All car cables originate in the Powerhouse, which is also the cable car museum. It just wouldn’t be San Francisco without a ride on one of these!
Troy and I found one of the lines and we were determined to ride. The Powell-Hyde line heading to Fisherman’s Wharf seemed to be the popular one to go on because two cars passed us by completely full. We walked over to the Powell-Mason line to try our luck there instead. Luckily, we were able to get on, but were squished like sardines in the middle of the car the entire ride. The ride was a steady 9.5 mph (hold on tight!)

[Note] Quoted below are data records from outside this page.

H5 0.00059 -0.00051 -0.00056
H6 -0.00042 0.00060 -0.00090
H7 0.00196 0.00082 -0.00219
H8 0.00035 0.00213 0.00188
H9 0.00101 0.00043 -0.00116
H10 -0.00216 -0.00095 -0.00078
H11 -0.00009 -0.00074 -0.00051
H12 -0.00293 0.00128 -0.00219
H13 0.00274 -0.00179 -0.00326
H14 -0.00027 0.00034 0.00042
H15 0.00462 0.00411 -0.00589
H16 0.00096 0.00008 -0.00009
H17 -0.00039 -0.00086 -0.00125
H18 0.00039 0.00024 -0.00047
H19 0.00021 0.00371 -0.01127
H20 0.00131 -0.00107 -0.00177
H21 -0.02618 -0.02070 0.07313
H22 -0.00056 0.00036 0.00019
H23 0.00004 0.00015 0.00086
H24 0.00351 -0.00062 0.00111
H25 0.00112 0.00003 -0.00060
H26 0.00114 -0.00248 -0.00160
H27 0.00139 -0.00005 0.00043
Mg1 -0.00047 -0.00104 0.00449
Mg2 0.00095 -0.00118 0.00182
Mg3 -0.00043 -0.00176 0.00405
Mg4 0.00118 -0.00014 -0.00087
Mg5 0.00188 0.00096 -0.02346
Mg6 -0.00412 -0.00036 0.00097
Mg7 0.01314 0.00697 -0.01550
Mg8 0.00302 0.00388 -0.00953
Mg9 -0.00192 0.00021 -0.00108
K1 -0.00041 -0.00070 0.00000
Rb1 0.00071 -0.00103 -0.00184
Rb2 0.00009 0.00065 -0.00002
Rb3 -0.00077 0.00057 0.00141
Rb4 0.00000 0.00068 -0.00014
Au1 0.00060 0.00009 0.00033
Au2 -0.00135 0.00618 -0.00070
Au3 0.00130 0.00048 0.00113
Au4 0.00015 -0.00034 0.00001

H22 moved by 0.01500 -0.00001 0.00000; energy -85063.405355
H1 0.00108 0.00181 -0.00391
H2 0.00070 -0.00033 -0.00026
H3 0.00049 0.00001 -0.00168
H4 0.00128 -0.00117 0.00274
H5 0.00124 -0.00448 -0.00371
H6 0.00142 0.00076 0.00290
H7 0.00133 0.00002 -0.00006
H8 0.00056 0.00107 0.00003
H9 0.00157 -0.00015 -0.00029
H10 -0.00025 -0.00002 0.00005
H11 -0.00027 -0.00100 0.00006
H12 -0.00085 -0.00023 -0.00029
H13 0.00018 -0.00037 0.00059
H14 -0.00047 -0.00069 -0.00078
H15 0.00089 -0.00023 0.00054
H16 0.00026 0.00050 -0.00004
H17 -0.00005 -0.00045 -0.00040
H18 0.00058 0.00009 -0.00078
H19 0.00969 0.00050 -0.00014
H20 0.00102 -0.00062 -0.00079
H21 0.00015 -0.00039 0.00082
H22 -0.06220 -0.00810 0.00119
H23 0.00041 0.00187 -0.00027
H24 -0.00400 -0.00021 0.00192
H25 0.00467 -0.00055 0.00037
H26 0.00040 -0.00023 0.00021
H27 0.00029 0.00016 -0.00129
Mg1 -0.00247 0.00020 0.00324
Mg2 0.00894 0.00104 0.00059
Mg3 -0.00281 0.00044 -0.00141
Mg4 0.00064 -0.00102 0.00188
Mg5 0.00014 0.00059 -0.00210
Mg6 -0.00075 -0.00050 -0.00095
Mg7 -0.00351 -0.00031 -0.00112
Mg8 0.01854 0.00431 0.00990
Mg9 0.02072 0.00198 -0.00927
K1 -0.00063 -0.00032 0.00086
Rb1 0.00062 0.00082 -0.00054
Rb2 0.00007 0.00003 -0.00030
Rb3 -0.00095 0.00055 0.00033
Rb4 0.00000 0.00030 0.00005
Au1 0.00114 0.00101 0.00192
Au2 -0.00057 0.00109 0.00108
Au3 0.00047 0.00035 0.00012
Au4 0.00026 0.00188 -0.00100

H22 moved by -0.01500 0.00001 0.00000; energy -85063.405350
H1 -0.00122 -0.00155 0.00439
H2 0.00011 -0.00062 -0.00099
H3 -0.00002 0.00099 0.00226
H4 -0.00096 0.00140 -0.00243
H5 -0.00027 0.00390 0.00245
H6 -0.00188 -0.00074 -0.00352
H7 -0.00126 -0.00009 0.00041
H8 0.00036 -0.00038 -0.00086
H9 -0.00150 0.00026 0.00067
H10 0.00029 -0.00008 0.00000
H11 0.00011 -0.00048 -0.00097
H12 0.00114 0.00003 -0.00021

Going up steep hills proved to be very interesting and I felt like I was going to fall at one point on the way down. The guy that controls the car is called a gripman and apparently he has one tough job! The job is so hard, that only 30% pass the course. The gripman has to grip the cables into the track in the road at certain points to coast the car or to go over crossing cables and through traffic. Being a large city with crazy traffic, I can see why the job is so demanding.
After about a 15 minute ride, we reached the end of the Powell-Mason line. It was the end of the road for everyone since they had to turn the car around.
To do this, they moved the car to a turnstile and manually walked the car around to face the other direction. It was pretty interesting to see. San Francisco’s cable car experience is definitely not one to miss!
*Thank you Troy for accompanying me on this adventure.
WOULD I DO IT AGAIN? Yes, this was fun. Slow and pricey…but fun!
HOW TO DO THIS: There are purple signs along the track where they make stops. Wait for one and pay with cash only. $6 per ride, or $14 for unlimited day use.